Students or Aspiring Professionals? Ethnographic Research of Film School Students’ Production Culture.

Authors

VEINHAUER Petr

Year of publication 2025
Type Appeared in Conference without Proceedings
MU Faculty or unit

Faculty of Arts

Citation
Description Film schools still represent an important place in national audiovisual industries for the education of new generations of professionals. Nevertheless, the importance of production cultures in film schools remains largely overlooked in terms of analyzing the processes of education and socialization in this specific professional environment. In my paper, I will present a case study of the production process of four graduate films made at the Audiovisual Arts Studio at Tomáš Baťa University in Zlín, Czech Republic in the school year 2024/25. I conceptualize the school itself as an interpretive backdrop for exploring the mechanisms of collective collaboration, problem solving, negotiation and tactical decisions applied by student crew members in the making of their projects, which must comply with the internal rules of production at the school. Meanwhile, graduate films are usually the most ambitious projects made at the school, and their crews want to showcase themselves as aspiring professionals outside the school even though production limitations will sooner or later become apparent.

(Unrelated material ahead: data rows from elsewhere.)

Simulation summary

ordered LaCo$_{2}$Ga$_{0.5}$Al$_{0.5}$ in P-3m1
functional: DFT (r2SCAN)
Drude plasma energy ħΩ_p: 3.81 eV
RMS Fermi velocity: 4.40 ×10⁵ m/s
bulk resistivity × electron mean free path: 16.8 ×10⁻¹⁶ Ω m²
plasma frequency along the direction where it is lowest: 3.26 eV
maximum Drude plasma frequency: 4.06 eV
resistivity scaling figure of merit ρλ for the best axis: 15.6 ×10⁻¹⁶ Ω m²

UIr3 in Pm-3m
functional: DFT (r2SCAN)
450 nm reflectance: 50 %
550 nm reflectance: 55 %
633 nm reflectance: 50 %
650 nm reflectance: 51 %

GeSe$_{2}$ in Ibam
functional: r²SCAN+rVV10 shifted to the HSE06 gap
real part of the refractive index for E ∥ a at 589 nm: 2.54
refractive index at 589 nm for light polarized along b: 2.54
index of refraction along c at a wavelength of 589 nm: 2.89
measured: GeSe2 (phase not stated): refractive index = 3.32 (at 589 nm, greatest principal value), refractive index = 2.83 (at 589 nm, middle principal value)

RhSiTe in P2$_{1}$/c
functional: DFT (r2SCAN)
mean Bader charge on rhodium atoms: -0.70 e
mean Bader charge on silicon atoms: 0.81 e
mean Bader charge on tellurium atoms: -0.11 e

BaBAsS$_{4}$ in Pnma
functional: r²SCAN+rVV10
elastic modulus c$_{11}$: 41.6 GPa
elastic modulus c$_{12}$: 11.2 GPa
elastic modulus c$_{13}$: 16.6 GPa
elastic modulus c$_{22}$: 136 GPa
elastic modulus c$_{23}$: 14.9 GPa
elastic modulus c$_{33}$: 53.4 GPa

NbRhGe in P-6m2
functional: DFT (r2SCAN)
average Bader volume per Nb atom: 13.6 Å3
average Bader volume per Rh atom: 17.0 Å3
average Bader volume per Ge atom: 15.2 Å3

Ti2Ga3 in P4/m
functional: DFT (r2SCAN)
enthalpy of formation: -0.51 eV atom⁻¹

RbZnNpS$_{3}$ in Cmcm
functional: r²SCAN+rVV10
Zn–S nearest-neighbor distance: 2.30 Å
Np–S nearest-neighbor distance: 2.81 Å
Rb–S nearest-neighbor distance: 3.35 Å

Pa2ZnAl3 in P63/mmc
functional: DFT (r2SCAN)
density of states at the Fermi energy including spin-orbit interaction: 0.94 per eV per atom

CoSc2O4 in Fd-3m
functional: r²SCAN+U
Co 3d electron count per atom (filled states): 7.2
normalized first moment of the occupied Co 3d projected density of states about the VBM: -2.50 eV
Sc 3d electron count per atom (filled states): 1.2
normalized first moment of the occupied Sc 3d projected density of states about the VBM: -2.92 eV
O 2p electron count per atom (filled states): 5.1
normalized first moment of the occupied O 2p projected density of states about the VBM: -2.52 eV

La$_{2}$Ag$_{4}$Zn$_{3}$Ga in P-4m2
functional: DFT (r2SCAN)
real relative permittivity (n² − k²) at 633 nm: -11
imaginary relative permittivity (2nk) at 633 nm: 12

C$_{5}$H$_{4}$N$_{4}$S in Ibam
functional: hybrid DFT (HSE06)
theoretical band gap: 3.10 eV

Simulation summary

r2SCAN+rVV10 gives the reaction HCl(g) → Cl(surface) + 1/2 H2(g) on initially bare Si(100), with buckled dimers (p(2×2)), after adsorbing 6.8 Cl per nm² (1.18 nm² cell) (remark: this method missed its lab check on metals) a coverage-averaged reaction energy, 0 → this coverage of -1.89 eV.
r2SCAN-D4//PBE0-D3(BJ) gives the gas-phase reaction RuCp(allyl)(CO) + H2 → Ru(allyl)H(CO) + CpH (remark: not checked against measurements; the saddle lies below the separated products; oxidative addition wasn't searched) a ΔH^‡ at 298 K for one step, referenced to isolated reactants of 175.6 kJ mol⁻¹.
r2SCAN+rVV10 gives the reaction Si-CH3 + HCl → Si-Cl + CH4 of one molecule with one Si-CH3 bond in amorphous SiCN:H with a hydrogen content of 39 at.% (simulation cell Si₃₆N₂₂C₂₈H₅₄) (a single 1.87 Å bond, picked for its low TS energy, between the attacked Si (bound to 1 N, 3 C) and the leaving C (bound to 3 H, 1 Si, angles to the bond 111°, 111°, 112°)) (remark: barely checked against measurements; the glass is a bond-switching model; probably about 0.2 eV too low, to judge by coupled cluster on molecules; the highest of 2 saddles; a higher saddle may lie on the way) a transition-state energy relative to the gas-phase molecule and pristine glass of 0.57 eV and an activation energy Ea from the lowest-energy pre-reaction state at the bond of 0.85 eV.
ωB97M(2)//PBE0-D3(BJ) gives the gas-phase reaction Ru(acnac)3 → Ru(acnac)2 + acnac (acnac: 4-methylamino-3-penten-2-onato) (remark: not checked against measurements) a DH_298 (bond dissociation enthalpy) of 354.0 kJ mol⁻¹.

Computed values

With r²SCAN, we obtain for Pd5CuP (space group P4/mmm) a resistivity–mean free path product along the worst axis of 12.2 ×10⁻¹⁶ Ω m².
Calculations on TbAl intermetallic (space group Pbcm) with r²SCAN yield a resistivity–mean free path product along the worst axis of 53.8 ×10⁻¹⁶ Ω m².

DFT-r2SCAN gives FeRu4ZnGa2 (space group P4/mmm) a Fe 3d projected DOS at the Fermi level (states/eV per Fe atom) of 0.30, a Ru 4d projected DOS at the Fermi level (states/eV per Ru atom) of 1.52, a Zn 3d projected DOS at the Fermi level (states/eV per Zn atom) of 0.068, a Ga 4s projected DOS at the Fermi level (states/eV per Ga atom) of 0.035 and a Ga 4p projected DOS at the Fermi level (states/eV per Ga atom) of 0.13.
Simulation summary

Task: estimate the LDA result for potassium acid fluoride (KHF2) in I4/mcm, tetragonal ((110)-plane biaxial strain: +2.4%, cell clamped out of plane).
Answer: E_strained − E_unstrained 2.565 meV/atom and average in-plane stress (tensile positive) 2.031 GPa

Crystal; Space group; System; experimental value; Functional; Cell volume per atom [Å3/atom]
La3Sb2S; P-3m1; -; -; MACE-MPA-0 (machine-learned potential); 31.7
ZrSnS₃Te; P3m1, #156; -; -; vdW-DF2; 28.0
AgMg₂BO₄; I4̄2m, #121; -; -; PET-OMat-S (machine-learned potential); 10.8
ordered PtS₀.₆SeTe₀.₄; P3m1, #156; at a pressure of 8 GPa; -; optB86b-vdW; 18.6
TlCoCl₃; P6₃/mmc, #194; -; -; PBEsol; 22.6
MgYAlPb2; P3m1; -; -; HSE06; 27.2
Sr2Rh3Sn; R-3m; -; -; r2SCAN; 20.6
MoN; Pm-3m; -; MoN (P63mc): volume 10.01 Å³/atom (diffraction); SCAN; 11.4
ordered ScAl₀.₅Ga₀.₅WO₆; P3̄, #147; -; -; PET-OMAD-S (machine-learned potential); 10.6
Be2Zn3CdSe2Te4; C2; +1% uniaxial strain along [100]; -; r2SCAN; 25.6
triclinic CaGe₂O₅; -; +1% isotropic strain within the (100) plane; unstrained CaGe2O5 (P-1): volume 11.35 Å³/atom (diffraction); rigid-ion Morse (force field); 12.0
Cu3N; Pm-3m; -; volume 13.87 Å³/atom (diffraction); HSE06; 13.9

Simulation summary

Compound	Case	Method	Remark	Surface stress along the 5.09 Å cell edge (tensile positive) [N/m]	Surface stress perpendicular to the 5.09 Å cell edge (tensile positive) [N/m]	Absolute off-diagonal component of the surface stress tensor, with one axis along the 5.09 Å cell edge [N/m]
a free-standing (010) film of 6 cation layers cut from monoclinic (P21/c) HfO2	with 1 × (3 O replaced by 2 N) on each face per 26 Å² cell	r²SCAN+rVV10	not checked against measurements	-0.93	1.61	0.99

{"formula": "orthorhombic Al3B2As5", "sg": "Imm2", "xc": "DFT-PBEsol", "remark": "without LO-TO splitting", "highest zone-center phonon frequency [cm-1]": 602}
{"formula": "KLaHf2O6", "sg": "P4/mmm", "xc": "hybrid DFT (HSE06)", "theoretical smallest direct gap [eV]": 5.229}
{"formula": "orthorhombic Pb4SnS3Se2", "sg": "Imm2", "case": "-3% equibiaxial strain in (100)", "xc": "DFT (r2SCAN)", "longest distance from Se to its first shell of neighbours [Å]": 3.079, "strain normal to the (100) plane [%]": 2.340}
{"formula": "HfTaNbIr", "sg": "F-43m", "xc": "WC", "remark": "without LO-TO splitting", "highest zone-center phonon frequency [cm-1]": 209}
{"formula": "tetragonal BeGeAs2", "sg": "I-42d", "xc": "DFT (r2SCAN)", "shear modulus (Hill average) [GPa]": 58.05, "Young's modulus (Hill average) [GPa]": 139.3, "elastic constant C11 [GPa]": 134.3, "elastic constant C12 [GPa]": 49.54, "elastic constant C13 [GPa]": 47.61}
{"formula": "monoclinic NaCdClBr2", "sg": "P21/m", "xc": "DFT-PBEsol", "shear modulus (Hill average) [GPa]": 6.54, "Young's modulus (Hill average) [GPa]": 17.24, "Poisson's ratio (Hill average)": 0.318, "longitudinal speed of sound in a polycrystal [km/s]": 2.487, "transverse speed of sound in a polycrystal [km/s]": 1.286}
{"formula": "tetragonal NaBa2SbO", "sg": "P4/mmm", "xc": "hybrid DFT (HSE06)", "theoretical smallest direct gap [eV]": 0.393}
{"formula": "antifluorite Na2S", "sg": "Fm-3m", "measured": "C11 81.4 GPa (antifluorite), C12 33.4 GPa (antifluorite), C44 21.3 GPa (antifluorite)", "xc": "DFT-PBEsol", "shear modulus (Hill average) [GPa]": 18.35, "Young's modulus (Hill average) [GPa]": 45.63, "elastic constant C11 [GPa]": 55.40, "elastic constant C12 [GPa]": 16.68, "elastic constant C44 [GPa]": 17.71}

## Si$_{8}$C$_{5}$Ge$_{3}$ (#6), at p = 10 GPa
PW91 results
DOS near E$_{F}$ (about ±0.4 eV): 0.175 states/eV per atom

## Janus SnSSe
PBEsol+D3 results
average volume per atom: 23.5 Å^3/atom

## MgCdZn$_{2}$S$_{4}$ (#8)
PBEsol results
average electron effective mass: 0.18 mₑ

## Mo$_{2}$SeS$_{3}$, sheet, -1.6% in-plane biaxial strain
HSE03 results
remark: doubtful
IP: 5.76 eV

I argue that during making graduate films, the contradiction in the understanding of student crew members as students in school and as aspiring professionals is reflected. On the one hand, student crews have the ambition to push the possibilities of the skills they acquire during their studies. However, on the other hand, they face problems caused by the limited capacity of the school and its internal rules of production, which affect the composition of the crews and the whole process of collaboration during the making of projects. Paper promises to introduce a valuable insight into the unique production environment, which aims to prepare future professionals for work in national audiovisual industries and can enrich our view on understanding of production cultures not only in east-central Europe.